Tuesday 17 September 2013

Philip Roth


We all have twenty six alphabet in the English language and we all have decent enough vocabulary, well, some more than others but the point being that we can construct enough sentences to get by and navigate this labyrinth called life. But what happens when these same tools in the form of words acquire a life of their own when used by some people. These people whose business it is to construct sentence after sentence, their words and lines become a force of nature. At times, they give clarity and at times they project a telescopic view to explain human condition.
Philip Roth has been at the vanguard of this special tribe. What can I say about this great octogenarian American writer that has not been said before? He has written 31 books and numerous articles over a career spanning more than five decades.
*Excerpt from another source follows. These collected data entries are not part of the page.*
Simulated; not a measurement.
{"formula": "Si", "space_group": "P6_3/mmc", "property": "point defect", "of": {"defect": "In on Si's site"}, "method": {"name": "HSE06 supercell at one k-point, with the atoms held where r²SCAN left them after a search in PBEsol, and corrected for its size", "program": "VASP 6.6.1, with our DFT code for the band gap and the permittivities, and pydefect 0.10.1 for the correction", "known_error": "Only two deep acceptors' levels were checked, which were 0.06 and 0.13 eV deeper than measured."}, "notes": ["Charges from +1 to −1 were calculated, in a supercell of 48 atoms whose images lie 9.9 Å apart. There, at one mean-value k-point, away from Γ, VASP relaxed seven defect structures with PBEsol, and then, with r²SCAN, the best at each charge that the defect held. A relaxation stops, often at its first step in the second functional, once it is predicted to gain under 4 meV more in the first or 8 meV in the second, and that gain is counted. One that runs out of steps may have up to 50 meV left. The size correction (after Kumagai and Oba) uses a static permittivity of 11.4 to 12.3 by axis.", "Only the nearest neighbours are listed, so longer bonds may be left out.", "A shallow level's depth isn't the hybrid's own, since the model takes its mass and permittivity from the study in r²SCAN."], "caution": "The crystal's structure or ground state is in some doubt; see the notes after the results.", "structure": {"cell": {"a": 3.833, "c": 6.341}, "sites": [["Si", "4f", "1/3", "2/3", 0.0631]], "relaxed_in": "r²SCAN", "starting_structure": "a calculated one from the Materials Project"}, "values": {"host_band_gap_eV": 0.97, "stable_charges": [0, -1], "transition_levels": [{"charges": "0/-1", "above_valence_band_eV": 0.04, "below_conduction_band_eV": 0.93, "kind": "shallow acceptor"}]}, "measured": ["Measured on Si (Fd-3m): defect level above the valence band 0.16 eV (for In, 300 K, acceptor).", "Measured on Si (diamond, Fd-3m): defect level above the valence band 0.16 eV (for In, acceptor).", "Measured on Si (Fd-3m): defect level above the valence band 0.155 eV (for In, acceptor, substitutional)."], "ground_state": {"method": "r²SCAN", "program": "our DFT code", "energy_above_hull_meV_per_atom": 13, "magnetic_order": "none"}, "notes_on_the_results": {"notes": ["VASP then ran HSE06 on two of the defect's structures and on the perfect cell, with the atoms held. Those are the states that were stable in r²SCAN or might become so, and the hybrid hasn't tested any other charge. The valence-band top is the perfect cell's highest level, moved by r²SCAN's step from its k-point to the true top, and the gap of 1.0 eV is HSE06's by our DFT code.", "As the Fermi level rises through the gap, the defect's charge goes from 0 to −1. (0/−1) is shallow: no deeper state of its hole was found, and a hydrogen-like model with a calculated band mass of 0.39 free-electron masses binds it by roughly 0.039 eV. No positive state was found to be stable in the gap.", "Counting from the valence-band top, the study from r²SCAN's energies, in the same gap, has (0/−1) shallow, about 0.039 eV from the valence-band top by a hydrogen-like model.", "At a charge of −1, it has 4 Si at 2.51 Å, where Si had 4 Si at 2.36 Å.", "The remaining notes are on the crystal's structure and ground state.", "Another structure of this formula, a measured one (COD 4104917) in space group Fd-3m, lies 13 meV per atom below the crystal.", "At its size, the gap in r²SCAN is typically 20 to 40% too narrow, by our tests, and can be under half the real one."]}, "run_times": {"this_property": ["Our DFT code, r²SCAN single point (4 atoms, 144 k-points): 10 s on 4 vCPUs (Intel Xeon).", "Our DFT code, HSE06 single point with band energies (4 atoms, 245 k-points, bands at 2 k-points): 12 s on 16 vCPUs (AMD EPYC).", "Our DFT code, r²SCAN single point with band energies (4 atoms, 320 k-points, bands at 4 k-points): 13 s on 4 vCPUs (Intel Xeon).", "Our DFT code, r²SCAN DFPT Γ-point phonons, permittivity and Born charges with their ground state (4 atoms, 320 k-points, 1,568-point k-mesh for the density and further k-points of its own for the field's response): 2.9 min on 4 vCPUs (Intel Xeon).", "pydefect, finite-size charge corrections, 8 runs: 1 to 2 s each on 4 vCPUs, summing to 11 s.", "Its runs, timed or not, include those on the perfect crystal, and the semilocal search for the defect's structures."]}}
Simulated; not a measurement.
{"formula": "BiMg2MnO6", "space_group": "Cmcm", "property": "magnetic ordering temperature, exchange couplings and magnons", "method": {"name": "r²SCAN+U (U = 1.7 eV on Mn) fit to collinear orders' energies, with a classical Monte Carlo", "program": "The DFT code and UppASD 6.0.2", "known_error": "On oxides and fluorides with a U it was mostly too low, and came within a quarter of the measured ordering temperature for 7 of 9 in our first test but only 1 of 11 in a second, where it gave 0.1 to 2 times the measured one, and it was far too high for a ferromagnetic iodide."}, "notes": ["These values belong to the calculated collinear order, which may well not be the real one, and another order would have others.", "The couplings are from the energies of collinear orders, with the relaxed crystal held. 16 runs were made, in cells of up to 40 atoms. The k-meshes have 24 to 48 points.", "The model leaves out anisotropy, which can hold a collinear order against a small gain.", "The Curie–Weiss temperature is much rougher than an ordering temperature, and can have the wrong sign where couplings compete.", "A coupling's neighbours are the number of such pairs that an atom of its first site has, on average.", "With the same couplings, quantum spins S would have mean-field and Curie–Weiss temperatures (S + 1)/S times as large as these classical ones.", "With a U the couplings and magnons may still be too strong. Classical spins order too low, which can hide that in the temperature.", "The values leave out spin–orbit coupling.", "The remaining notes are on the crystal's structure and ground state.", "In our tests on oxides, the gap in r²SCAN with a U missed measured ones by 0.5 eV on average, and was about as often too wide as too narrow.", "r²SCAN+U can choose the wrong magnetic order, or give one to a crystal that really has none."], "caution": "Some of these results are doubtful; see the notes after them.", "values": {"neel_temperature_K": null, "mean_field_temperature_K": null, "curie_weiss_temperature_K": 3.2, "model_keeps_the_order": false, "magnon_bandwidth_meV": null, "mean_spins_with_what_they_induce_μB": {"Mn": 2.0}, "chief_couplings": [{"pair": "Mn–Mn", "distance_Å": 4.97, "neighbours": 4, "spins": "half opposed", "J_meV": 0.3}, {"pair": "Mn–Mn", "distance_Å": 5.41, "neighbours": 2, "spins": "opposed", "J_meV": -0.74}, {"pair": "Mn–Mn", "distance_Å": 5.5, "neighbours": 2, "spins": "half opposed", "J_meV": 0.5}, {"pair": "Mn–Mn", "distance_Å": 7.27, "neighbours": 4, "spins": "half opposed", "J_meV": 0.02}, {"pair": "Mn–Mn", "distance_Å": 7.91, "neighbours": 2, "spins": "opposed", "J_meV": 0.02}, {"pair": "Mn–Mn", "distance_Å": 9.06, "neighbours": 8, "spins": "half opposed", "J_meV": 0.0}]}, "structure": {"cell": {"a": 7.913, "b": 12.197, "c": 5.409}, "sites": [["Bi", "4c", 0, 0.0941, 0.25], ["Mg", "8g", 0.1942, 0.4104, 0.25], ["Mn", "4c", 0, 0.6965, 0.25], ["O", "8e", 0.1687, 0, 0], ["O", "8f", 0, 0.3839, 0.0082], ["O", "8g", 0.1738, 0.7729, 0.25]], "relaxed_in": "r²SCAN+U (U = 1.7 eV on Mn)", "starting_structure": "a calculated one from the Open Quantum Materials Database"}, "ground_state": {"method": "r²SCAN+U", "program": "dft", "energy_above_hull_meV_per_atom": 135, "magnetic_order": "antiferromagnetic", "kind_of_order_is_decided_in_this_method": false}, "notes_on_the_results": {"notes": ["They are fitted to E = −Σ J e·e over pairs of unit vectors, so a positive J favours parallel spins. There are 7 couplings, out to 9.1 Å, which take in those of longer bonds. Of the couplings, 1 is too small to tell from none, and taken as none. The fit misses the energies by 0.01 meV per spin, where those energies span 2.6 meV per spin.", "All of one atom's couplings add up to: Mn +1.45 meV. In such a sum each counts as positive where it favours this order. In the model, parallel spins lie 0.31 meV per spin above this order, with the structure held.", "Cooled in UppASD, the model ends in a spiral or canted state, 0.26 meV per spin below this order. That gain is 26.3% of the cooled state's energy. In that state the Mn–Mn pairs at 4.97 Å that are opposed in this order have a mean cosine of +0.38, and the Mn–Mn pairs at 5.50 Å that are opposed in this order have a mean cosine of +0.37.", "In a classical Monte Carlo (UppASD) the cooled state orders at 3.5 K, against 7.4 K in mean field. Since that state isn't the collinear order that was calculated, neither of its temperatures is given as a value.", "The remaining notes are on the crystal's structure and ground state.", "The magnetic order is undecided, since the lowest states are too close to rank with confidence.", "The gap depends on the order: in r²SCAN+U and on the same k-points, another state, with a net moment of 2.0 μB per formula unit, has a gap that is 0.44 eV narrower."]}, "run_times": {"this_property": ["r²SCAN+U single point, 14 runs (40 atoms, spin-polarised): from 11 s to 43 s (both of those: 24 k-points) on 16 vCPUs (Intel Xeon), summing to 4.7 min.", "r²SCAN+U single point, 2 runs (20 atoms, 48 k-points, spin-polarised): 12 to 17 s each on 4 vCPUs (AMD EPYC).", "UppASD, classical Heisenberg Monte Carlo temperature scan with the model's ground state (4 spins and 44 couplings per cell, supercells of some thousands of spins): 18 s on 16 vCPUs (AMD EPYC).", "Together these used 82 vCPU-minutes."]}}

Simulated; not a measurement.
{"formula": "Ti4Ni2O", "space_group": "Fd-3m", "property": "surface energy and work function", "of": {"face": "(1 1 0)", "terminations": ["2 Ti, with TiO at 0.53 Å beneath it as cut", "Ni, with Ti3Ni2O at 1.31 Å beneath it as cut"]}, "method": {"name": "r²SCAN on a slab", "program": "dft", "known_error": "In our r²SCAN tests on four faces of Fe and Ni, work functions were 0.25 to 1.0 eV too low, and Fe's mean surface energy matched measurement; other magnets' are untested."}, "notes": ["Those differ slightly, which adds to the error of any difference between the runs, and can by itself fail a check.", "The slab was started in the crystal's magnetic order, and no other was tried at the face.", "The surface stress is rough: in our test on one face of a metal, it went from 0.8 to 1.9 N/m with the mesh and the thickness.", "The moments are sizes, for each element's outermost atoms, however deep those lie. Each is within a sphere whose radius is about 0.4 of its atom's shortest bond, so a change in that bond at the face changes the value by that alone.", "The cut breaks 28.9 Ti–Ni (2.43 to 2.95 Å), 28.9 Ti–Ti (2.93 to 3.01 Å) and 6.7 Ti–O (2.10 Å) bonds per nm², for the two new faces together.", "The slab's two sides differ, so its energy and stress are their means, and any pair of numbers is in the order of the terminations.", "The slab is bare and stoichiometric. A learned potential (PET-OMat) chose its cut and starting positions, from which r²SCAN relaxed it, with its middle held. A reconstruction may have been missed, and no other thickness was tried.", "The remaining notes are on the crystal's structure and ground state.", "r²SCAN can give a metal moments that are too large, or that the real one lacks, and can choose the wrong order."], "values": {"mean_surface_energy_J_per_m2": 2.45, "work_function_eV": [3.53, 3.96], "mean_tensile_surface_stress_averaged_over_directions_N_per_m": 1.9, "outer_atoms_move_out_from_slab_middle_A": [{"Ti": -0.21}, {"Ni": -0.22}], "moment_within_spheres_of_topmost_atoms_μB": [{"Ti": 0.87, "Ni": 0.29}, {"Ti": {"least": 0.18, "greatest": 0.62}, "Ni": 0.21}], "their_moment_within_spheres_in_the_crystal_μB": [{"Ti": 0.46, "Ni": 0.42}, {"Ti": {"least": 0.09, "greatest": 0.46}, "Ni": 0.42}]}, "structure": {"origin_choice": 2, "cell": {"a": 11.285}, "sites": [["Ti", "16c", 0, 0, 0], ["Ti", "48f", 0.4416, 0.125, 0.125], ["Ni", "32e", 0.207, 0.207, 0.207], ["O", "16d", 0.5, 0.5, 0.5]], "relaxed_in": "r²SCAN", "starting_structure": "a measured one from the Crystallography Open Database", "slab": {"atoms": 84, "thickness_A": 12.0, "surface_cell": {"a": 7.98, "b": 11.29, "gamma": 90.0}}}, "ground_state": {"method": "r²SCAN", "program": "dft", "energy_above_hull_meV_per_atom": 0, "magnetic_order": "ferromagnetic"}, "run_times": {"this_property": ["The learned potential PET-OMat, first guess at the structure, which DFT may not use (28 atoms): 9 s on 4 vCPUs (AMD EPYC).", "The learned potential PET-OMat, screening and relaxations of candidate slabs, 3 runs (at most 96 atoms): from 72 s (1 face) to 2.2 min (4 faces) on 16 vCPUs (AMD EPYC), summing to 4.9 min.", "r²SCAN relaxation in a fixed cell, with its SCF unconverged (56 atoms, 25 k-points, spin-polarised, cell with vacuum, 2 steps): 53 min on 16 vCPUs (AMD EPYC).", "r²SCAN relaxation in a fixed cell (56 atoms, 25 k-points, spin-polarised, cell with vacuum, 7 steps): 3.6 h on 32 vCPUs (AMD EPYC).", "r²SCAN single point, 5 runs (spin-polarised): from 2.2 min (28 atoms, 490 k-points) to 5.1 min (84 atoms, 35 k-points, cell with vacuum) on 16 vCPUs (AMD EPYC), summing to 17 min.", "r²SCAN relaxation in a fixed cell, 2 runs (spin-polarised, cell with vacuum, 6 steps): 3.2 min (56 atoms, 25 k-points) and 6.5 min (84 atoms, 20 k-points) on 16 vCPUs (AMD EPYC).", "r²SCAN single point (56 atoms, 49 k-points, spin-polarised, cell with vacuum): 7.4 min on 16 vCPUs (AMD EPYC).", "Together these used 141 vCPU-hours.", "These runs were for 3 cuts of its faces together."]}}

After his last book THE NEMESIS was published in 2010, he said in an interview to Le Monde that he would be writing no more. What I found most astonishing in that statement and the interview was the sheer humility of it all. Make no mistake, Philip Roth is a royalty in American letters and as we know writers and creative people usually have Himalayan egos (Salman Rushdie is a prime example). But Philip Roth said that with THE NEMESIS, he’s reached the end of the road and he has given his all to his writing and he has no more to give. And boy! Has he given or what. From his first work, a collection of short stories GOODBYE, COLUMBUS to THE NEMESIS, he as covered a big arc of variable themes of American identity and the eventual betrayal of American ideals. His semi-autobiographical tone, his constant meditation about old age and death and his provocative exploration of Jewish identity are absolutely fascinating. The small towns of New Jersey are not just an impersonal props but a lived reality in his works. He married twice but it didn’t work out. His first wife died in a car crash in 1968 five years after they separated. He doesn’t have children and to the best of my knowledge, he lives alone in his apartment somewhere in Manhattan.

I can confidently speak for everybody when I say that we don’t love America because of its muscular foreign policy, but because men like Philip Roth live there.